Russia and the West face the same problems
Russia and the West are confronted with the same fundamental challenges: a relative decline of their geo-political position, global threats that require more international cooperation and internal pressures to withdraw from that.
Because the countries of the West, Russia and Japan were the first to industrialize, they reached a level of development that gave them an enormous advantage on other countries and provided them with the opportunity to extend their power over the rest of the world. This period is now coming to an end. The countries of the South are catching up and the relative position of the countries of the North is declining.
The USSR used to be one of the two global superpowers. The Russian Federation remains very important, but not necessarily more important than China, India or Brazil. Even the relative power of the United States is declining.

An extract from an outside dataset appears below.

3.734, -16.031], [3.141, 3.739, -16.026], [6.152, 6.896, -15.932], [3.142, 6.894, -15.929], [4.647, 1.996, -14.883], [1.542, 2.002, -14.858], [4.648, 8.668, -14.835], [1.542, 8.642, -14.802], [1.537, 5.28, -14.743], [4.646, 5.36, -14.11], [3.096, 0.413, -13.427], [-0.007, 0.412, -13.427], [3.086, 3.365, -13.253], [-0.003, 3.363, -13.253], [3.11, 7.335, -13.098], [6.195, 7.332, -13.098], [3.101, 3.146, -11.273], [0.001, 3.145, -11.272], [6.153, 5.041, -11.237], [3.166, 5.042, -11.239], [6.205, 7.999, -11.193], [3.11, 8.0, -11.192], [3.104, 9.904, -11.087], [-0.001, 9.904, -11.087], [1.553, 5.566, -10.404], [4.657, 2.5, -10.379], [1.552, 2.508, -10.378], [1.552, 7.44, -10.299], [4.659, 5.585, -10.278], [1.551, 0.601, -10.269], [4.657, 0.599, -10.269], [4.658, 7.455, -10.267], [1.552, 3.082, -8.579], [4.658, 3.073, -8.574], [1.553, 4.97, -8.538], [1.552, 8.051, -8.528], [4.658, 4.963, -8.49], [4.658, 8.068, -8.509], [1.552, 9.957, -8.464], [4.658, 9.966, -8.458], [3.097, 5.566, -7.64], [0.007, 5.566, -7.64], [0.002, 2.501, -7.637], [3.103, 2.501, -7.637], [3.101, 0.604, -7.606], [0.002, 0.604, -7.606], [3.104, 7.465, -7.608], [0.001, 7.465, -7.608], [3.106, 0.013, -5.807], [3.105, 8.06, -5.835], [3.103, 4.985, -5.821], [3.105, 3.089, -5.85], [6.212, 0.013, -5.807], [6.213, 8.06, -5.835], [6.215, 4.985, -5.821], [6.212, 3.089, -5.85], [1.553, 7.475, -4.931], [1.553, 5.576, -4.931], [1.553, 2.501, -4.931], [1.553, 0.602, -4.931], [4.659, 7.475, -4.931], [4.659, 5.576, -4.931], [4.659, 2.501, -4.931], [4.659, 0.602, -4.931], [4.659, 0.014, -3.138], [4.659, 8.062, -3.138], [4.659, 4.988, -3.138], [4.659, 3.089, -3.138], [1.553, 0.014, -3.138], [1.553, 8.062,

The relative position of the countries of Western Europe is in continuous decline. Take for example the Netherlands. Between 1945 and 1975 it lost more than 97% of its territory. In 1962 it was one of the founding members of the G10, the group of ten most important Western industrialized countries, but in 1999 it did not receive an invitation to become a member of the global group of twenty countries, the G20.
The war in Syria gives the impression that the world is still basically an anarchy. However, a comparison with the situation a century ago makes clear that it is an exception to the global trend in the direction of a rule-based global order. The wobbly international order that is slowly developing might to a large extent be an accidental result of globalisation rather than the consequence of a common vision of countries, but that makes it no less real. As technological and economical developments proceed, countries have no choice but to accept a growing acquis of rules, encompassing inter alia communication, international finance, trade, scientific standards, public health and environmental protection.
Possibly the toughest challenge for both most Western countries and Russia is to engage in intensive international cooperation to deal with global challenges, while an important part of their population wants to go in opposite direction. What the movements that seek refuge in isolation have in common is that they blame “foreigners” for everything that goes wrong and therefore want to have as little as possible to do with the outside world. Typical examples are the Dutch referendum against an association agreement with Ukraine, the Brexit referendum in the United Kingdom and the rise of Donald Trump in the United States.
Although blaming the outside world for everything that goes wrong is not a very fruitful long-term strategy, governments are tempted to sing to the tune of these groups, as they comprise a sizable part of the electorate. Both Russia and the West are tempted to seek refuge in antagonistic isolation instead of constructive engagement to adapt to a changing world order. However, in the longer run the only alternative for cooperation is self-mutilation.